Even though we don’t even say it in school anymore, every morning I say this pledge to myself. Ever since I was little, I thought that the United States of America was the best place in the world—hey we had TWO Disneylands and don’t forget that it was an American that had invented the Happy Meal. As I turned the path from scratch-kneed toddler into know-it-all seventh grader, being an American took on more meaning. My parents were refugees during the Vietnam War and it had been America that had saved them. For me, America stood for life, liberty, freedom, equality—all those characteristics Rousseau had once imagined possible in a country, all those characteristics America proudly touted in every children’s history book. When the US went to war against Iraq, I didn’t see it as an economically driven crusade, I thought that Saddam Hussein was really threatening my way of life and I hated him for being audacious enough to invade Kuwait. My perspective of the world fell roughly into two categories, good countries who agreed with the US and bad countries who didn’t. The world worked like this and made sense because everything around me reinforced these ideas—from my elementary school teachers to our history books to everything on the nightly news.

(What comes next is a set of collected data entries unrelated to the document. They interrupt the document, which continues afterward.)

DFT results

Ag3BaGe [I4mm] by DFT (r2SCAN) => absorption cross section per particle volume (C_abs/V) for a small sphere immersed in water, 400 to 700 nm 21 μm²/μm³, absorption cross section per particle volume (C_abs/V) for a small sphere immersed in water, 700 to 1350 nm 6.3 μm²/μm³
EuAcPd4 [F-43m] by DFT (r2SCAN) => absorption cross section per particle volume (C_abs/V) for a small sphere immersed in water, 400 to 700 nm 16 μm²/μm³, absorption cross section per particle volume (C_abs/V) for a small sphere immersed in water, 700 to 1350 nm 4.2 μm²/μm³
La6P3S2Se [C2/m] by r2SCAN+rVV10 => absorption cross section per particle volume (C_abs/V) for a small sphere immersed in water, 400 to 700 nm 8.5 μm²/μm³, absorption cross section per particle volume (C_abs/V) for a small sphere immersed in water, 700 to 1350 nm 26 μm²/μm³
Al2Ga3La2 [Cmcm] by DFT (r2SCAN) => absorption cross section per particle volume (C_abs/V) for a small sphere immersed in water, 400 to 700 nm 13 μm²/μm³, absorption cross section per particle volume (C_abs/V) for a small sphere immersed in water, 700 to 1350 nm 4.5 μm²/μm³
CrMn2Ru [Fm-3m] by DFT (r2SCAN) => absorption cross section per particle volume (C_abs/V) for a small sphere immersed in water, 400 to 700 nm 9.8 μm²/μm³, absorption cross section per particle volume (C_abs/V) for a small sphere immersed in water, 700 to 1350 nm 3.6 μm²/μm³
Co2NiRh5 [I4/mmm] by DFT (r2SCAN) => absorption cross section per particle volume (C_abs/V) for a small sphere immersed in water, 400 to 700 nm 8.9 μm²/μm³, absorption cross section per particle volume (C_abs/V) for a small sphere immersed in water, 700 to 1350 nm 2.3 μm²/μm³
Au5MgPd6 [Immm] by DFT (r2SCAN) => absorption cross section per particle volume (C_abs/V) for a small sphere immersed in water, 400 to 700 nm 19 μm²/μm³, absorption cross section per particle volume (C_abs/V) for a small sphere immersed in water, 700 to 1350 nm 5.4 μm²/μm³
CuSe5Ta2 [Cmcm] by r2SCAN+rVV10 => absorption cross section per particle volume (C_abs/V) for a small sphere immersed in water, 400 to 700 nm 14 μm²/μm³, absorption cross section per particle volume (C_abs/V) for a small sphere immersed in water, 700 to 1350 nm 5.9 μm²/μm³
Ni2BiS [Pmma] by r2SCAN+rVV10 => absorption cross section per particle volume (C_abs/V) for a small sphere immersed in water, 400 to 700 nm 17 μm²/μm³, absorption cross section per particle volume (C_abs/V) for a small sphere immersed in water, 700 to 1350 nm 6.6 μm²/μm³
AgBa2In [P21/m] by DFT (r2SCAN) => absorption cross section per particle volume (C_abs/V) for a small sphere immersed in water, 400 to 700 nm 29 μm²/μm³, absorption cross section per particle volume (C_abs/V) for a small sphere immersed in water, 700 to 1350 nm 7.4 μm²/μm³
Cu2Y2Zn [P4/mbm] by DFT (r2SCAN) => absorption cross section per particle volume (C_abs/V) for a small sphere immersed in water, 400 to 700 nm 23 μm²/μm³, absorption cross section per particle volume (C_abs/V) for a small sphere immersed in water, 700 to 1350 nm 5.4 μm²/μm³
La4IrAu [P21/m] by DFT (r2SCAN) => absorption cross section per particle volume (C_abs/V) for a small sphere immersed in water, 400 to 700 nm 24 μm²/μm³, absorption cross section per particle volume (C_abs/V) for a small sphere immersed in water, 700 to 1350 nm 4.7 μm²/μm³
AgF2Ni [R-3m] by r2SCAN+U+rVV10 => absorption cross section per particle volume (C_abs/V) for a small sphere immersed in water, 400 to 700 nm 46 μm²/μm³, absorption cross section per particle volume (C_abs/V) for a small sphere immersed in water, 700 to 1350 nm 4.5 μm²/μm³
Ca7Pd2Ag2 [Imm2] by DFT (r2SCAN) => absorption cross section per particle volume (C_abs/V) for a small sphere immersed in water, 400 to 700 nm 46 μm²/μm³, absorption cross section per particle volume (C_abs/V) for a small sphere immersed in water, 700 to 1350 nm 4.7 μm²/μm³
NiPSb [P213] by DFT (r2SCAN) => absorption cross section per particle volume (C_abs/V) for a small sphere immersed in water, 400 to 700 nm 8.0 μm²/μm³, absorption cross section per particle volume (C_abs/V) for a small sphere immersed in water, 700 to 1350 nm 2.3 μm²/μm³
Mo2W [Fmmm] by DFT (r2SCAN) => absorption cross section per particle volume (C_abs/V) for a small sphere immersed in water, 400 to 700 nm 9.2 μm²/μm³, absorption cross section per particle volume (C_abs/V) for a small sphere immersed in water, 700 to 1350 nm 4.9 μm²/μm³
Ge2LaRuSi [I4mm] by DFT (r2SCAN) => absorption cross section per particle volume (C_abs/V) for a small sphere immersed in water, 400 to 700 nm 14 μm²/μm³, absorption cross section per particle volume (C_abs/V) for a small sphere immersed in water, 700 to 1350 nm 4.3 μm²/μm³
Ca2CuP3Pt4 [P-4m2] by DFT (r2SCAN) => absorption cross section per particle volume (C_abs/V) for a small sphere immersed in water, 400 to 700 nm 20 μm²/μm³, absorption cross section per particle volume (C_abs/V) for a small sphere immersed in water, 700 to 1350 nm 8.0 μm²/μm³
AgGa4Pt3Sr2 [P-4m2] by DFT (r2SCAN) => absorption cross section per particle volume (C_abs/V) for a small sphere immersed in water, 400 to 700 nm 28 μm²/μm³, absorption cross section per particle volume (C_abs/V) for a small sphere immersed in water, 700 to 1350 nm 4.9 μm²/μm³
Au2GaGe [R3m] by DFT (r2SCAN) => absorption cross section per particle volume (C_abs/V) for a small sphere immersed in water, 400 to 700 nm 9.5 μm²/μm³, absorption cross section per particle volume (C_abs/V) for a small sphere immersed in water, 700 to 1350 nm 1.9 μm²/μm³
La2IrAl3 [P63/mmc] by DFT (r2SCAN) => absorption cross section per particle volume (C_abs/V) for a small sphere immersed in water, 400 to 700 nm 12 μm²/μm³, absorption cross section per particle volume (C_abs/V) for a small sphere immersed in water, 700 to 1350 nm 3.6 μm²/μm³
Ta2Zr [Fd-3m] by DFT (r2SCAN) => absorption cross section per particle volume (C_abs/V) for a small sphere immersed in water, 400 to 700 nm 9.5 μm²/μm³, absorption cross section per particle volume (C_abs/V) for a small sphere immersed in water, 700 to 1350 nm 4.9 μm²/μm³
N8Nb3Sc3Ti [R-3m] by DFT (r2SCAN) => absorption cross section per particle volume (C_abs/V) for a small sphere immersed in water, 400 to 700 nm 18 μm²/μm³, absorption cross section per particle volume (C_abs/V) for a small sphere immersed in water, 700 to 1350 nm 14 μm²/μm³
CuGe3Zr5 [P63/mcm] by DFT (r2SCAN) => absorption cross section per particle volume (C_abs/V) for a small sphere immersed in water, 400 to 700 nm 14 μm²/μm³, absorption cross section per particle volume (C_abs/V) for a small sphere immersed in water, 700 to 1350 nm 5.8 μm²/μm³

Then I met Mister Pilloud. You have to spell it out, Mister Pilloud, because somehow Mister is more precise than Mr. If I close my eyes I can still remember every detail of Mister Pilloud’s face. He had wrinkles at the corners of his eyes—little creases that angled upward, not from old age but smiles. What I remember most distinctly about the man is that he always smelled like day-old coffee. He had coffee every day—two, three, ten cups were never too many. This coffee addict wasn’t even really my teacher. A student teacher would teach us while he supervised.


Yet the best times were when the student teacher was absent. Mister Pilloud would begin by recounting to us what he called a horrible story. The horrible story would then turn out to be something in the news that was going on while we spoke. The classroom was never more alive, my peers never as thoughtful and as enraptured as in those 52 minutes when Mister Pilloud spoke. At first, when he told me that our government was dumping millions of gallons of milk away so that the milk industry wouldn’t suffer losses, I didn’t believe him. I refused to believe that my country, such a great and caring country, could be so wasteful while there were all these people starving in countries around the world. So I looked it up and saw that he was not lying.


Thus it went for over a year, and when he was no longer my teacher, I would go talk to him at lunch. Hussein didn’t turn into an angel, but the United States of America began to fall from grace. My whole ideal system began to crumble and I learned that the world is not black and white. Mister Pilloud taught me that you can’t always believe what you read and that the truth is out there for me to discover. He made me realize that it was not our country that I love. I love everything that our country is supposed to stand for.


Why This Essay Succeeded


Evelyn’s essay illustrates her perceptiveness and thoughtfulness. Instead of simply describing Mister Pilloud, she shows us how she has changed from this experience. We learn how naive she was—which in itself is a very mature observation. Then we meet Mister Pilloud and we can actually see what he looks (and smells) like. All of this helps us to develop a mental image of this person.


While describing Mister Pilloud’s lessons of questioning the conventional wisdom, what really makes an impact is the end of the essay when we get to see an “after” view of Evelyn. No longer naive and unquestioning, she is now a sophisticated and critical thinker. By the end of the essay we have a much better idea of one aspect of Evelyn’s personality and we can see how she has become the person she is.